◆ **The problem**: Reproduce the first line of the entries that follow and each later line, word for word, ending with the one containing "the gas-phase ion-pair formation e⁻ + CF3OCF=CF2".

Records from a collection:
================================

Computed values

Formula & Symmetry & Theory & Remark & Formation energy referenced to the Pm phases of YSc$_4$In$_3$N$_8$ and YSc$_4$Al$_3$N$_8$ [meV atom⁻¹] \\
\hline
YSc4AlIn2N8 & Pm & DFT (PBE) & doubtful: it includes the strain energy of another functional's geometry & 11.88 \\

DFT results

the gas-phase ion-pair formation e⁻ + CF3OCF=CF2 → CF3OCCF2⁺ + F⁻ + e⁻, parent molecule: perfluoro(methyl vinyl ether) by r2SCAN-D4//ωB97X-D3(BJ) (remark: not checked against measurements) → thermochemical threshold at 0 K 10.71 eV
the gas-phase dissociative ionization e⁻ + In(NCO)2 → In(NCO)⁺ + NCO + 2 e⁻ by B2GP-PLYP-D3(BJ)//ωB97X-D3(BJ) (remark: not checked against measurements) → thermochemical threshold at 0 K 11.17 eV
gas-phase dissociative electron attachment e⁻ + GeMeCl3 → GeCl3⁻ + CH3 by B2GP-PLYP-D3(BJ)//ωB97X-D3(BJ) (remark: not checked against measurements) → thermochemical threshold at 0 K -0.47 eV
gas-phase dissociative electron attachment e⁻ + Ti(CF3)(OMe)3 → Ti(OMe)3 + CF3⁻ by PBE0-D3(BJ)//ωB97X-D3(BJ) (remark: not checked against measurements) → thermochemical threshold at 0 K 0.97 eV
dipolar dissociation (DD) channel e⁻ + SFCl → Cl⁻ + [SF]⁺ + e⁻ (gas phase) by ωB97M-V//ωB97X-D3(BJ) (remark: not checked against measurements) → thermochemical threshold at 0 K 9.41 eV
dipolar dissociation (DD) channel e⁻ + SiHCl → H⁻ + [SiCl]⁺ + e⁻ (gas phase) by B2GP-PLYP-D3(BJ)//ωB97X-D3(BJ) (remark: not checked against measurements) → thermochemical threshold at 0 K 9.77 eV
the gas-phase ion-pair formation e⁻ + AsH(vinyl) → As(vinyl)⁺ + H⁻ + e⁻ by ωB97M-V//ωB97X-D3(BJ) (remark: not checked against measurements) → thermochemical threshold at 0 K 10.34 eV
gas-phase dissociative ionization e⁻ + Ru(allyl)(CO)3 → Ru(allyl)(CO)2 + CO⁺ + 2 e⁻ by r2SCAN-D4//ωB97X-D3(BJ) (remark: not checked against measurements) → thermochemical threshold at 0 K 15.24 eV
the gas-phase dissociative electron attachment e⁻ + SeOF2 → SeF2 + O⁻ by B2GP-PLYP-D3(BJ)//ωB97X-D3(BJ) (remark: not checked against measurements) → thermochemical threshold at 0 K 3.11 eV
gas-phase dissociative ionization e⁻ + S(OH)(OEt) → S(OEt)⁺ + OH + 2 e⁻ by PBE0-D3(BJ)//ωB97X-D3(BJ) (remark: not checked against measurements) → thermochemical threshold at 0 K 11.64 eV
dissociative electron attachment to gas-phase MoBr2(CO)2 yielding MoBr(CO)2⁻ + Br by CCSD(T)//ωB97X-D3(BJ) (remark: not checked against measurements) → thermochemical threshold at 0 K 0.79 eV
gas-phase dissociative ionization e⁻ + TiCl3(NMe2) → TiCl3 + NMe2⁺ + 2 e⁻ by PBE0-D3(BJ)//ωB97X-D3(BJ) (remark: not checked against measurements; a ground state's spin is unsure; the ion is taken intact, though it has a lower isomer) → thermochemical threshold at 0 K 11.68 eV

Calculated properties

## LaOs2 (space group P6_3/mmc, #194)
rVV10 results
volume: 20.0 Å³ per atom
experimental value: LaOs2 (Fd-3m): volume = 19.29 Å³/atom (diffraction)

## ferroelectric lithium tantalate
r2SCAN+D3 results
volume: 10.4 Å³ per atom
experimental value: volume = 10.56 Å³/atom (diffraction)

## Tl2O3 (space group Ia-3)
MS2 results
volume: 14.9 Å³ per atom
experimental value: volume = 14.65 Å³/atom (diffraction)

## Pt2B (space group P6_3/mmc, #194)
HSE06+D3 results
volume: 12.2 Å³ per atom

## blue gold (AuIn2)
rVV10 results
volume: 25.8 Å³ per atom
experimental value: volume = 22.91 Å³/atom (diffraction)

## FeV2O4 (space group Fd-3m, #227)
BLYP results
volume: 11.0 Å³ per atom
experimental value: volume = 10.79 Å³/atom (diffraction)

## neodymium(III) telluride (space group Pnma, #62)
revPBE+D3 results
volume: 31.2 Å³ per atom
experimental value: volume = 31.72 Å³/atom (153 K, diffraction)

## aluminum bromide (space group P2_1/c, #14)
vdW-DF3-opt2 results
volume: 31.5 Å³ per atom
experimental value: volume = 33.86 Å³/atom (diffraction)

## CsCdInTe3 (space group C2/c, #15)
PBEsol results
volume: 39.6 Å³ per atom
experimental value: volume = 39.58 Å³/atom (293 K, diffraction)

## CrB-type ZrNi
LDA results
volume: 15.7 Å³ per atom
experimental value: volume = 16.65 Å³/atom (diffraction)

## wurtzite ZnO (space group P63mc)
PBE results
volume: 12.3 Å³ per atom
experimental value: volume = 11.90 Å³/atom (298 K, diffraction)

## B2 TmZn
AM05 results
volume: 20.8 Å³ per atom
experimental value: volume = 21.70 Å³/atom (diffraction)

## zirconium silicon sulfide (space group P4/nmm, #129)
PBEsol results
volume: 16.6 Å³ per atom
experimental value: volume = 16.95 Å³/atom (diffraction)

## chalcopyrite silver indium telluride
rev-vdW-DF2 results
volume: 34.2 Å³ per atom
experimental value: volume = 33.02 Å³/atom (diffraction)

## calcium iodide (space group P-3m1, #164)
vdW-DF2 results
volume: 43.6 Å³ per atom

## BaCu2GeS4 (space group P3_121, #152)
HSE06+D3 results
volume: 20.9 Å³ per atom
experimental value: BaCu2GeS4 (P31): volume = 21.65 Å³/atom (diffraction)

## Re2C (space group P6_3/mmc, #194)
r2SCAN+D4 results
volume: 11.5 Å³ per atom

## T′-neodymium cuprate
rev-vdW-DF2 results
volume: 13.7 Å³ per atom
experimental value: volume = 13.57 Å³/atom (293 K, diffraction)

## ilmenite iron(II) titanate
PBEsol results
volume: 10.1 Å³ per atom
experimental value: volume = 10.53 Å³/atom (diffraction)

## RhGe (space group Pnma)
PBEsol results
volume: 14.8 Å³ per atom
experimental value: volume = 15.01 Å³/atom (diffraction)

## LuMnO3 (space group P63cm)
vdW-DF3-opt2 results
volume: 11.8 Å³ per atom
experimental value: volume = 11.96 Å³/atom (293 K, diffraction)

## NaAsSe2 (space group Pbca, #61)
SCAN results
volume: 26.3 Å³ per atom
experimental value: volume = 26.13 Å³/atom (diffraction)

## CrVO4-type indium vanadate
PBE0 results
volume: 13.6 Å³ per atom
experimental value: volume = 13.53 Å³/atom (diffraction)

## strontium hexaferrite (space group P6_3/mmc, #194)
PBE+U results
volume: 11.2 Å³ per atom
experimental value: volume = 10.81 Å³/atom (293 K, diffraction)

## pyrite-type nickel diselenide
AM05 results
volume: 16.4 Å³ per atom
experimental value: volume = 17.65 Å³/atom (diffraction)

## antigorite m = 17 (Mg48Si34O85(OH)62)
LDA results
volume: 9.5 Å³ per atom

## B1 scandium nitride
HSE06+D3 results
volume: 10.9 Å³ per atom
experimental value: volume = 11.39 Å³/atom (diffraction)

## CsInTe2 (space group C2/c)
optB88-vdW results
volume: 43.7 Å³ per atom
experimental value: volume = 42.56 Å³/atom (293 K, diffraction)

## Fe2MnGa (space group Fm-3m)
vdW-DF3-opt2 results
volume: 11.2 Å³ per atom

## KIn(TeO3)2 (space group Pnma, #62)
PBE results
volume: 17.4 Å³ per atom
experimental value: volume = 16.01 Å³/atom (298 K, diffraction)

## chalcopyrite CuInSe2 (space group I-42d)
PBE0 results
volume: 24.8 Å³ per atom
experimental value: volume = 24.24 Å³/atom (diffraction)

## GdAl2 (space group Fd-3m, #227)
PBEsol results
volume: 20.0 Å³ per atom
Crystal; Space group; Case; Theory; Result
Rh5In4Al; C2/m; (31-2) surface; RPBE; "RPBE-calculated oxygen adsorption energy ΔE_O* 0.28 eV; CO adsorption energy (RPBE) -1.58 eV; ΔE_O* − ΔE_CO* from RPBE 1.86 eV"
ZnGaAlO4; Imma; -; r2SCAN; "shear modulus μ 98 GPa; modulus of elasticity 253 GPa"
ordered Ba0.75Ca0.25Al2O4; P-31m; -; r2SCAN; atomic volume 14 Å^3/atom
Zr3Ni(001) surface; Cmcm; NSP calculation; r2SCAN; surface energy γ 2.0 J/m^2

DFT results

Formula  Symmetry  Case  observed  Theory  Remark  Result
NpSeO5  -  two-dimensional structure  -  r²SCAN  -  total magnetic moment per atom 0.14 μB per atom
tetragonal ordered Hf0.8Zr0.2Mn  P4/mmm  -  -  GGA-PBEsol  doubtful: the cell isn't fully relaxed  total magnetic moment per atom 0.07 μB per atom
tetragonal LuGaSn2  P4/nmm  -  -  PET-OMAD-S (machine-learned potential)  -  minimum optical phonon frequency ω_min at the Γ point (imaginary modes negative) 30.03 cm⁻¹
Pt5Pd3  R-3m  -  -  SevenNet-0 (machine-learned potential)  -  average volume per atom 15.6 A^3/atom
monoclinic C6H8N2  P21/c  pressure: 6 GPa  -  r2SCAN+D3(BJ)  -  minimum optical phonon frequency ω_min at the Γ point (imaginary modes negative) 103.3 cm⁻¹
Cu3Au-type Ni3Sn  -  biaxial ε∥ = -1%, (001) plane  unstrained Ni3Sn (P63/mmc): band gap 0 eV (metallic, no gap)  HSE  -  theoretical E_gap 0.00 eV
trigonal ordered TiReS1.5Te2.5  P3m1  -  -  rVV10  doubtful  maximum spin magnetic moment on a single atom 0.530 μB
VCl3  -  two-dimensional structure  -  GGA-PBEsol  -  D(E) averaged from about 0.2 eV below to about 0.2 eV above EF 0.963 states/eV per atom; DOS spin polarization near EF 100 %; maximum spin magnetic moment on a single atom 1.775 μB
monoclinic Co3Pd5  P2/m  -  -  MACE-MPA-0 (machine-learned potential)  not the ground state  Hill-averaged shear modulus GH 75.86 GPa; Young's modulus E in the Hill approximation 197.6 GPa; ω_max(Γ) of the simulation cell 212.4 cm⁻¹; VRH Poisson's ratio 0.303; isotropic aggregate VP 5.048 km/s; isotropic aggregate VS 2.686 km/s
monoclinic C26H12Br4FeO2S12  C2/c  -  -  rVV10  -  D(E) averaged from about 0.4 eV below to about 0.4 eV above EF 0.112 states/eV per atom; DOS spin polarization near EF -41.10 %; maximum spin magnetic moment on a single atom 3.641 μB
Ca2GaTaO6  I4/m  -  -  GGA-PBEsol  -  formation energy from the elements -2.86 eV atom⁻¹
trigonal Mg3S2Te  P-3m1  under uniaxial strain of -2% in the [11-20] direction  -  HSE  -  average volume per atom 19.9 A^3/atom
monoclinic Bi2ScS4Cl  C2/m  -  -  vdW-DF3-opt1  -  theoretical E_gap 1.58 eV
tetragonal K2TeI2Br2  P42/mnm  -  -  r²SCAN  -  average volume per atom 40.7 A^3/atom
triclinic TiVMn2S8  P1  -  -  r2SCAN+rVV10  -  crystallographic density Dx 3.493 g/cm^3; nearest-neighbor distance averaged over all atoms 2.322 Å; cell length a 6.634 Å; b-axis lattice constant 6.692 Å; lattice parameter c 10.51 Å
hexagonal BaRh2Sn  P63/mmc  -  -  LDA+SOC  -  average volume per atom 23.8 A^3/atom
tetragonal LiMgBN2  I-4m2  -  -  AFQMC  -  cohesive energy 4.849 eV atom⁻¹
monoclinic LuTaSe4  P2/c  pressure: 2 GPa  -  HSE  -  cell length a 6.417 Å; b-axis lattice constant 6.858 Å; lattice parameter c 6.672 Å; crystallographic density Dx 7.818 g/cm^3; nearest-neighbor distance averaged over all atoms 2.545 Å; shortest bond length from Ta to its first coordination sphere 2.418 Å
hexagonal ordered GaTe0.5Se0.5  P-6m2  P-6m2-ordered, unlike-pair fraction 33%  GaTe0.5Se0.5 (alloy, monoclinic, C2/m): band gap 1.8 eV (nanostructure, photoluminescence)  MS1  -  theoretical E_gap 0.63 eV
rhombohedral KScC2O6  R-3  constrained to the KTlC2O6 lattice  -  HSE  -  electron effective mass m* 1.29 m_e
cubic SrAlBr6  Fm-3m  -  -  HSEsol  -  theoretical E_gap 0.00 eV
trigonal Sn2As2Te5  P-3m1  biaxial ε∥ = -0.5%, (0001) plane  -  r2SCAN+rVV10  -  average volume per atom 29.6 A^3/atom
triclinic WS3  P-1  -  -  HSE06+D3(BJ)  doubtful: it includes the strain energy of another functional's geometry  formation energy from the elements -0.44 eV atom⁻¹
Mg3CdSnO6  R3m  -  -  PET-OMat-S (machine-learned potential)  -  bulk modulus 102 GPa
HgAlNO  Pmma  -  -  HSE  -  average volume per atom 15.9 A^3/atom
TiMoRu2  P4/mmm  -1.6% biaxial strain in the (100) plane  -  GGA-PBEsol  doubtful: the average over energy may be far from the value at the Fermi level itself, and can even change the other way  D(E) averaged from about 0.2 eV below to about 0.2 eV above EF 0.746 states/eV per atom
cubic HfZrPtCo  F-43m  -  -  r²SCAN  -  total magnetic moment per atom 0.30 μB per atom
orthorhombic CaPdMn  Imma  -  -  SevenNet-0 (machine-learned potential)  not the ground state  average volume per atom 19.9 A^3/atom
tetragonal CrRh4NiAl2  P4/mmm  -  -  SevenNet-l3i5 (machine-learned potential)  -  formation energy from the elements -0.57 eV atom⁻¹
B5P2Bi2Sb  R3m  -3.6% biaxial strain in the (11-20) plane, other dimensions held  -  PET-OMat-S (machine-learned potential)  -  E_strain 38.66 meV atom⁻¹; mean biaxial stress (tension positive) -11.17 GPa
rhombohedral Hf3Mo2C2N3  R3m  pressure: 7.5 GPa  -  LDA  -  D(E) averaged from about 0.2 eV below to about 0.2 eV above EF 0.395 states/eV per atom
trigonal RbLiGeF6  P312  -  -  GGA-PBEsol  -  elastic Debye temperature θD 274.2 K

================================

◆ **Response area**:
Computed values

Formula & Symmetry & Theory & Remark & Formation energy referenced to the Pm phases of YSc$_4$In$_3$N$_8$ and YSc$_4$Al$_3$N$_8$ [meV atom⁻¹] \\
\hline
YSc4AlIn2N8 & Pm & DFT (PBE) & doubtful: it includes the strain energy of another functional's geometry & 11.88 \\

DFT results

the gas-phase ion-pair formation e⁻ + CF3OCF=CF2 → CF3OCCF2⁺ + F⁻ + e⁻, parent molecule: perfluoro(methyl vinyl ether) by r2SCAN-D4//ωB97X-D3(BJ) (remark: not checked against measurements) → thermochemical threshold at 0 K 10.71 eV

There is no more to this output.